Evaluating the long term impacts of transport policy: the case of passenger rail privatisation in Great Britain.
University of Southampton, Geography and Environment,
Britain’s national rail system was ‘privatised’ as a result of the 1993 Railways Act, with most of the organisational and ownership changes implemented by 1997. This thesis examines the long term impacts of the privatisation initiative on the passenger rail service. A key issue when examining long term changes is that of the counterfactual – what would have happened if the changes had not occurred? A simple econometric model of the demand for passenger rail services was developed and used in conjunction with extrapolative methods for key variables such as fares, train kms and GDP to determine demand-side counterfactuals. Extrapolative methods were also used to determine counterfactual infrastructure and train operation costs.
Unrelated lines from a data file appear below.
Simulation summary

crystal & symmetry & system & method & remark & result \\
\hline
AuInSn & P4$_2$/mmc & aluminum on the tin site, substituted fraction x = 1/8 & r²SCAN & - & a 4.668 Å; unit cell dimension c 6.603 Å; average distance from the dopant site to its 4 nearest neighbors 2.696 Å; change in cell volume per atom -1.813 % \\
Nb$_2$S$_3$Se$_2$Sn$_2$Te$_3$ & Cm & - & r2SCAN+rVV10 & - & mass density 5.485 g cm⁻³; mean nearest-neighbor separation 2.558 Å; a 12.57 Å; cell parameter along the b axis 7.422 Å; unit cell dimension c 9.279 Å; lattice angle β of the conventional cell 132.1 deg \\
FeKSSe & P2 & neutral vacancy on the iron sublattice (site 2 of 2), 48-atom host supercell, chemical potentials taken from the elemental phases & MACE-MPA-0 (machine-learned potential) & - & ΔE$_f$ 1.55 eV \\
BaCu3O4 & Cmmm & Bi substituting for Cu (site 1 of 2), 8.33% Bi & r²SCAN & - & electronic density of states near the Fermi level (within about 0.4 eV) 0.185 states/eV per atom; spin polarization P close to the Fermi level -40.52 %; total spin magnetic moment of the cell 4.282 μ_B; largest single-site spin moment (m$_{max}$) 0.522 μ_B \\
AuCIrSr$_2$ & P4/mmm & - & r2SCAN+SOC & - & electronic density of states near the Fermi level (within about 0.4 eV) 0.336 states/eV per atom \\
Au$_2$Pd & R$\bar{3}$m & - & PBEsol & - & electronic density of states near the Fermi level (within about 0.2 eV) 0.435 states/eV per atom \\
(10$\bar{1}$0)-oriented GeTe$_2$Y$_3$ surface & P$\bar{3}$m1 & 11.0 Å thick film & r2SCAN+SOC & - & electronic density of states near the Fermi level (within about 0.2 eV) 0.426 states/eV per atom \\
Al$_2$AuBaGe & I4mm & neutral aluminum-on-gold antisite, 25-atom host supercell, chemical potentials taken from the elemental phases & r²SCAN & - & ΔE$_f$ 1.33 eV \\
Ir$_2$Te$_3$ & Pbcn & - & PBEsol & - & ΔH$_f$ -0.15 eV per atom \\
Cr$_3$GaMn$_2$S$_8$ & R$\bar{3}$m & neutral vacancy on the chromium sublattice, 28-atom host supercell, chemical potentials taken from the elemental phases & PBEsol & - & ΔE$_f$ 3.35 eV \\
ferroelectric orthorhombic HfO$_2$ & - & tungsten on the hafnium site, substituted fraction x = 1/8 & r²SCAN & doubtful & largest single-site spin moment (m$_{max}$) 1.102 μ_B \\
Ca$_2$Pt$_3$Si$_4$Ti & P$\bar{4}$m2 & - & LDA & - & electronic density of states near the Fermi level (within about 0.4 eV) 0.484 states/eV per atom \\
BaInCrF6 & P3m1 & neutral Cr vacancy, 54-atom cell & DD-r2SCANH & - & largest single-site spin moment (m$_{max}$) 2.888 μ_B \\
(0 0 1)-oriented BaPdZn$_2$ surface & Cmcm & 7.6 Å thick film & HSE06 & doubtful: it includes the strain energy of another functional's geometry & γ$_{surf}$ 0.66 J m-2 \\
(1 0 0)-oriented Co$_2$NiW surface & I4/mmm & 9.0 Å thick film & PBEsol & - & γ$_{surf}$ 3.46 J m-2 \\
Ag3Cu & R-3m & (11-20) surface, 5.6 Å film & vdW-DF-cx & doubtful: it includes the strain energy of another functional's geometry & γ$_{surf}$ 1.54 J m-2 \\
(1 1 0)-oriented Fe$_2$MgSc$_3$ surface & P4/mmm & 8.8 Å thick film & r²SCAN & - & mean nearest-neighbor separation 2.684 Å; film thickness (nucleus to nucleus) 7.582 Å; shortest interatomic distance d$_{min}$ 2.572 Å \\
Al$_2$In$_2$N$_5$Sc & Cm & - & PBEsol & - & average electronic part of the relative permittivity 6.300; mean long-wavelength refractive index 2.510 \\
Ge$_3$Si & Pmma & carbon on the germanium site (site 1 of 3), substituted fraction x = 1/24 & HSE06 & - & computed largest energy gap near the Fermi level 0.524 eV; computed occupied-unoccupied gap 0.524 eV \\
PdTa$_3$ & Pm$\bar{3}$n & neutral palladium-on-tantalum antisite, periodic cell with 32 atoms & vdW-DF-cx & - & electronic density of states near the Fermi level (within about 0.4 eV) 0.917 states/eV per atom \\
(0 1 0)-oriented CoCu$_5$Ti$_6$ surface & Cmm2 & 12.9 Å thick film & PBEsol & - & electronic density of states near the Fermi level (within about 0.2 eV) 0.718 states/eV per atom \\
Ba$_2$PPd$_6$Si & R$\bar{3}$m & neutral carbon in an interstitial position, 30-atom host supercell, chemical potentials taken from the elemental phases & r2SCAN+SOC & doubtful: it includes the strain energy of another functional's geometry & ΔE$_f$ 2.04 eV \\
N$_7$Nb$_3$Ta$_2$V$_2$ & P3m1 & chlorine on the nitrogen site (site 4 of 7), 14.3% Cl-doped & PBEsol & doubtful & total spin magnetic moment of the cell 0.164 μ_B; largest single-site spin moment (m$_{max}$) 0.108 μ_B \\
CuCrS2 & R3m & - & SevenNet-l3i5 (machine-learned potential) & - & ΔH$_f$ -0.54 eV per atom \\
B$_2$GaInNb$_4$ & P$\bar{6}$m2 & - & MS1 & - & electronic density of states near the Fermi level (within about 0.4 eV) 0.319 states/eV per atom \\
Hf$_2$N$_6$Ti$_3$V & Pm & fluorine on the nitrogen site (next to 2 Hf, 2 Ti and 2 V), substituted fraction x = 1/12 & r²SCAN & - & ΔE$_{sub}$ -0.07 eV \\
scheelite-type BaO$_4$W & I4$_1$/a & cerium on the tungsten site, substituted fraction x = 1/4 & HSE06 & - & ΔE$_{sub}$ 3.12 eV \\
Cd$_4$HgO$_5$ & C2/m & - & PBEsol & - & bulk elastic modulus 143 GPa \\
(0 1 0)-oriented Cl$_2$K surface & C2/m & 8.6 Å thick film & PBEsol & - & ionization potential (IP) 6.08 eV \\
(0 1 0)-oriented AsBaPt$_2$Sb surface & P2$_1$/m & 6.9 Å thick film & HSE06 & - & computed E$_{gap}$ 0.00 eV \\
Ni$_5$Si & - & film with its surfaces parallel to the (010) planes, thickness: approx. 11 Å & PBEsol & - & WF 4.65 eV \\
In$_5$MgNi & P4/mmm & neutral vacancy on the indium sublattice (11-fold site), periodic cell with 28 atoms & r²SCAN & - & avg. 1NN radial relaxation around the defect (+ outward, − inward) -0.167 Å; maximum host-atom displacement 1.456 Å \\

{"formula": "MgSc2Al", "sg": "Fm-3m, cubic", "xc": "AM05", "density of states within about 0.2 eV of the Fermi level [states/eV per atom]": 0.645, "mean Fermi velocity [10⁵ m/s]": 3.284}
{"formula": "TiSSe", "sg": "P63mc, hexagonal", "case": "at the lattice parameters of SnSSe", "xc": "HSE06+D3(BJ)", "lowest optical phonon at the zone centre (negative if imaginary) [cm⁻¹]": 21.28}
{"formula": "CaSnN2", "sg": "I-42d", "xc": "PBEsol", "mean electron mass [m_e]": 0.24}
{"formula": "Cs2PoI6", "sg": "I4/m, tetragonal", "case": "+4.5% biaxial (001) strain at constant perpendicular cell length", "xc": "r2SCAN", "computed smallest direct gap [eV]": 2.239}
{"formula": "MnP-type PtGe", "sg": "Pnma", "xc": "HSE06", "density of states within about 0.2 eV of the Fermi level [states/eV per atom]": 0.193}
{"formula": "Ti2S2SeTe", "sg": "P3m1, trigonal", "xc": "HSE06+D3(BJ)", "computed band gap [eV]": 0.00}
{"formula": "MgCaTe2", "sg": "P4/mmm, tetragonal", "xc": "LDA", "energy of formation [eV/atom]": -1.28}
{"formula": "Tl4CuAg3S4", "sg": "I-42m, tetragonal", "xc": "SCAN+rVV10", "mean electron mass [m_e]": 0.18}
{"formula": "Ti2NbRhAl4", "sg": "Pmmm, orthorhombic", "xc": "SevenNet-0 (machine-learned potential)", "volume [Å³/atom]": 15.8}
{"formula": "MgTiRhGa", "sg": "F-43m", "xc": "LDA", "hole mass (harmonic mean over directions) [m_e]": 0.910, "shear modulus (Hill average) [GPa]": 56.38, "Young's modulus (Hill average) [GPa]": 150.9, "elastic constant C11 [GPa]": 182.3, "elastic constant C12 [GPa]": 141.8}
{"formula": "NbRh3", "sg": "Pm-3m", "case": "-1.5% biaxial strain in the (110) plane", "xc": "HSE12", "remark": "without LO-TO splitting", "top optical phonon [cm-1]": 263}
{"formula": "CdAlPSe", "sg": "R3m", "xc": "r2SCAN", "elastic Debye temperature [K]": 309.5}
{"formula": "Mg5VO6", "sg": "C2/m, monoclinic", "xc": "PBEsol", "remark": "without LO-TO splitting", "top optical phonon [cm-1]": 559}
{"formula": "Pd3Ir3GeSi2", "sg": "P-6, hexagonal", "xc": "r2SCAN", "volume [Å³/atom]": 14.4}
{"formula": "Ti3VC2Si2", "sg": "P3m1", "xc": "MS1", "volume [Å³/atom]": 12.5}
{"formula": "Cs2SnCl4Br2", "sg": "I4/mmm", "xc": "MS-PBEl", "volume [Å³/atom]": 38.6}
{"formula": "NbRu3", "sg": "P63/mmc, hexagonal", "case": "at the lattice parameters of VRu3", "xc": "HSEsol+SOC", "computed band gap [eV]": 0.00, "measured": "unstrained NbRu3 (phase not stated): band gap 0 eV (a metal, no gap)"}
{"formula": "La3Y3Zn3AlTl2", "sg": "Imm2, orthorhombic", "xc": "r2SCAN", "remark": "without LO-TO splitting", "top optical phonon [cm-1]": 235}
{"formula": "wurtzite aluminium nitride", "sg": "P63mc, hexagonal", "xc": "r2SCAN", "shear modulus (Hill average) [GPa]": 133.9, "Young's modulus (Hill average) [GPa]": 332.0, "elastic constant C11 [GPa]": 412.1, "elastic constant C12 [GPa]": 139.8, "elastic constant C13 [GPa]": 106.1, "elastic constant C33 [GPa]": 387.1, "measured": "shear modulus 131 GPa (ceramic, average over several tests, plate impact tests), Young's modulus 345 GPa (bulk value), C11 410.5 GPa (single crystal, 300 K), C12 140 GPa, C13 100 GPa (wurtzite, 300 K), C33 395 GPa (wurtzite)"}
{"formula": "GaAlS2Se", "sg": "Cm", "case": "+2.4% uniaxial strain along [010]", "xc": "PBEsol on HSE06 bands with spin–orbit coupling", "electron mobility at 300 K (mean over directions) [cm²/(V s)]": 210.8, "electron mobility at 300 K (along the stress) [cm²/(V s)]": 240.7, "electron mobility at 300 K (across the stress, on average) [cm²/(V s)]": 195.9, "hole mobility at 300 K (mean over directions) [cm²/(V s)]": 14.05, "hole mobility at 300 K (along the stress) [cm²/(V s)]": 26.32, "hole mobility at 300 K (across the stress, on average) [cm²/(V s)]": 7.918}
{"formula": "SrCaAlGa", "sg": "F-43m", "xc": "HSEsol", "lowest optical phonon at the zone centre (negative if imaginary) [cm⁻¹]": 76.22}
{"formula": "NaIn2I3", "sg": "Immm, orthorhombic", "xc": "r2SCAN", "lattice constant a [Å]": 4.722, "lattice constant b [Å]": 6.852, "lattice constant c [Å]": 14.75, "density [g/cm³]": 4.407, "mean distance to the nearest neighbour [Å]": 3.327, "shortest distance from Na to its first shell of neighbours [Å]": 3.232}
{"formula": "Rb2NaRhI6", "sg": "P-3m1, trigonal", "xc": "PBEsol", "elastic constant C33 [GPa]": 12.90, "elastic constant C44 [GPa]": 1.59, "highest zone-centre vibration of the computed cell [cm⁻¹]": 209.4, "Poisson's ratio (Hill average)": 0.295, "longitudinal speed of sound in a polycrystal [km/s]": 1.735, "transverse speed of sound in a polycrystal [km/s]": 0.935}
{"formula": "Zn2SeTe", "sg": "P-4m2", "xc": "HSE06", "remark": "doubtful: it includes the strain energy of another functional's geometry", "energy of formation [eV/atom]": -0.72}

Although since privatisation rail demand has grown strongly, the analysis indicates that transitional disruptions suppressed demand by around 4% over a prolonged period (1994/95 to 2005/6), whilst the Hatfield accident reduced demand by about 5%, albeit over a short period (2000/1 to 2005/6). A welfare analysis indicates that although consumers gained as a result of privatisation, for most years this has been offset by increases in costs. An exception is provided by the two years immediately before the Hatfield accident. Overall the loss in welfare since the reforms were introduced far exceeds the net receipts from the sale of rail businesses. It is found that although the reforms have had advantages in terms of lower fares and better service levels than otherwise would have been the case, this has been offset by adverse transitional effects and high costs, which in turn may be linked with higher transaction costs.